This function compute the individual Voronoi cell area of point sets bounded in an arbitrary square.
Inputs:
x : M x 1 array of x-coordinates
y : M x 1 array of y-coordinates
toggleplot : 1 to turn on figures, 0 to turn off figures;
[x1,x2,y1,y2] : 1 x 4 array of square edges
Outputs:
CellArea : M x 1 array of Voronoi cell area bounded in an arbitrary square
I only used it for a very simple rectangle bounding an area with four "precipitation gage" points, but it worked well. The figures come out looking odd and confusing, but the calculation of areas, which is the basic point, was correct. Thanks!
This file is great, however there seem to be a problem with colinear points. I got an error message while testing for :
x = [0.25; 0.75; 0.25; 0.75];
y = [0.25; 0.25; 0.75; 0.75];
SquareBV(x,y,0,[0,1,0,1])
Hi Oscar,
Thank you for your comment.
To answer your question, the function aims to compute the individual Voronoi cell area of point sets BOUNDED in an arbitrary square.

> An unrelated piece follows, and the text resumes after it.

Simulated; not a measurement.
{"formula": "La2Co2Sn2C", "space_group": "C2/m", "property": "orbital make-up of the electronic states", "method": {"name": "r²SCAN, with Löwdin's projections of the states", "program": "our DFT code", "known_error": "In our tests on 61 crystals, our DFT code and VASP agreed within 0.05 eV on a centre and 1 point on a share nine times in ten, but another choice of orbitals often changes a share by 10 to 60% of itself, and typically moves a centre by 0.1 eV, or by 0.3 for an early metal's d and 0.7 for a metal's p."}, "notes": ["Our DFT code projects the states on free atoms' orbitals, made orthogonal by Löwdin's method, and our own script averages over energy, so counts and shares are approximate.", "A shell's centre is the mean energy of the middle 80% of its filled states, over all its element's atoms, and its marks are the means around their 10% and 90% points. Its count includes its share of the bonds, so a formally empty shell has one too.", "Energies are from the Fermi level, and states are counted down to −12 eV, or −17 for La 5d, Sn 5s, Sn 5p and C 2p. A shell may have gaps between its marks, so its centre is a mean and needn't be a level. Weight in a distant band can pull a mark far out, and the centre too.", "Densities of states are of both spins, and are converged to about 5%, except beside narrow peaks and in dips. Those at the Fermi level are averaged over about 0.1 eV, so beside a steep edge they take in its tail.", "The rest of the states lies in shells that aren't named, such as most elements' outer s, or in no orbital, as between the atoms. Most metals' empty p shells aren't projected on, so their neighbours' counts and shares take in part of that weight.", "The d shell of La is wide enough to take in part of the neighbours' states, so its weight in the filled states and at the Fermi level can be too high.", "The f shell of La is empty in the free atom, so its count is mixed in from other states, and its weight in the filled states and at the Fermi level depends much on the projection.", "These states are calculated without spin–orbit coupling, which would split Sn 5p.", "The remaining notes are on the crystal's structure and ground state.", "r²SCAN puts the magnetic metals Cr, Fe and Co too low in energy beside many of their compounds, so one that has been made can seem unstable, most of all where that element is among its competing phases."], "structure": {"cell": {"a": 11.199, "b": 4.351, "c": 7.44, "beta": 126.91}, "sites": [["La", "4i", 0.4426, 0, 0.1744], ["Co", "4i", 0.1782, 0, 0.2442], ["Sn", "4i", 0.1761, 0, 0.5978], ["C", "2a", 0, 0, 0]], "relaxed_in": "r²SCAN", "starting_structure": "a calculated one from the Open Quantum Materials Database"}, "values": {"filled_shells": {"La 5d": {"electrons_per_atom": 2.1, "centre_eV": -2.45, "lower_mark_eV": null, "upper_mark_eV": -0.4}, "La 4f": {"electrons_per_atom": 0.2, "centre_eV": -1.78, "lower_mark_eV": -5.2, "upper_mark_eV": -0.3}, "Co 3d": {"electrons_per_atom": 7.9, "centre_eV": -1.82, "lower_mark_eV": -4.0, "upper_mark_eV": -0.7}, "Sn 5s": {"electrons_per_atom": 1.4, "centre_eV": -7.56, "lower_mark_eV": -8.8, "upper_mark_eV": -4.3}, "Sn 5p": {"electrons_per_atom": 2.8, "centre_eV": -2.47, "lower_mark_eV": -4.9, "upper_mark_eV": -0.7}, "C 2p": {"electrons_per_atom": 3.1, "centre_eV": -3.98, "lower_mark_eV": -4.9, "upper_mark_eV": -1.8}}, "states_at_the_fermi_level_per_eV_per_atom": 0.57, "mean_states_per_eV_per_atom_in_ranges_from_the_fermi_level": {"−1.5 to 0 eV": 1.06, "−0.3 to 0 eV": 0.62, "0 to 0.3 eV": 0.49, "0 to 1.5 eV": 0.6}, "shares_at_the_fermi_level_percent": {"Co 3d": 41, "La 5d": 27, "Sn 5p": 17, "C 2p": 5, "La 4f": 4, "Sn 5s": 1, "the rest": 6}, "states_at_the_fermi_level_per_eV_per_atom_of_its_element": {"La 5d": 0.53, "La 4f": 0.074, "Co 3d": 0.82, "Sn 5s": 0.019, "Sn 5p": 0.34, "C 2p": 0.21}}, "ground_state": {"method": "r²SCAN", "program": "our DFT code", "energy_above_hull_meV_per_atom": 49, "magnetic_order": "none"}, "notes_on_the_results": {"notes": ["Part of La 5d lies far down, among the s bands, which pull its lower mark down to −7.6 eV, so that isn't given as a value.", "Within 1.5 eV of the Fermi level the density of states, per eV and atom and averaged over about 0.1 eV, is highest (1.90) at −1.45 eV. It stays above half of that from −2.12 to −0.83 eV, which reaches beyond those 1.5 eV. Within 1.5 eV of the Fermi level it is lowest (0.36) at +0.35 eV."]}, "run_times": {"this_property": ["Our DFT code, r²SCAN single point with density of states (7 atoms, 10×10×10 k-mesh, 18×18×18 k-mesh for the density of states): 1.8 min on 16 vCPUs (AMD EPYC)."]}}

However, from your inputs, you have a x-input (5.0000,5.0000) which lies outside of your square boundary [0 1 0 1], hence will result in incorrect cell area computation.
You can either opt to have all your x and y points inside the square [0 1 0 1] or introduce a larger boundary, e.g. [0 5 0 5], so that it encapsulates your third point (5.0000, 5.0000).
It seems this function has some bugs in it. With input
x = 0.5000 y= 0.3333
0.5010 0.6666
5.0000 5.0000
and corners = [0 1 0 1] it gives me [4997 0 0]. This, clearly is not correct, as the two first points should have roughly half each of the specified area. Or perhaps I don't understand the interface correctly. Also, the documentation is rather sparse for this code. Thanks, though for a great effort. This is the only code I could find that attempts this.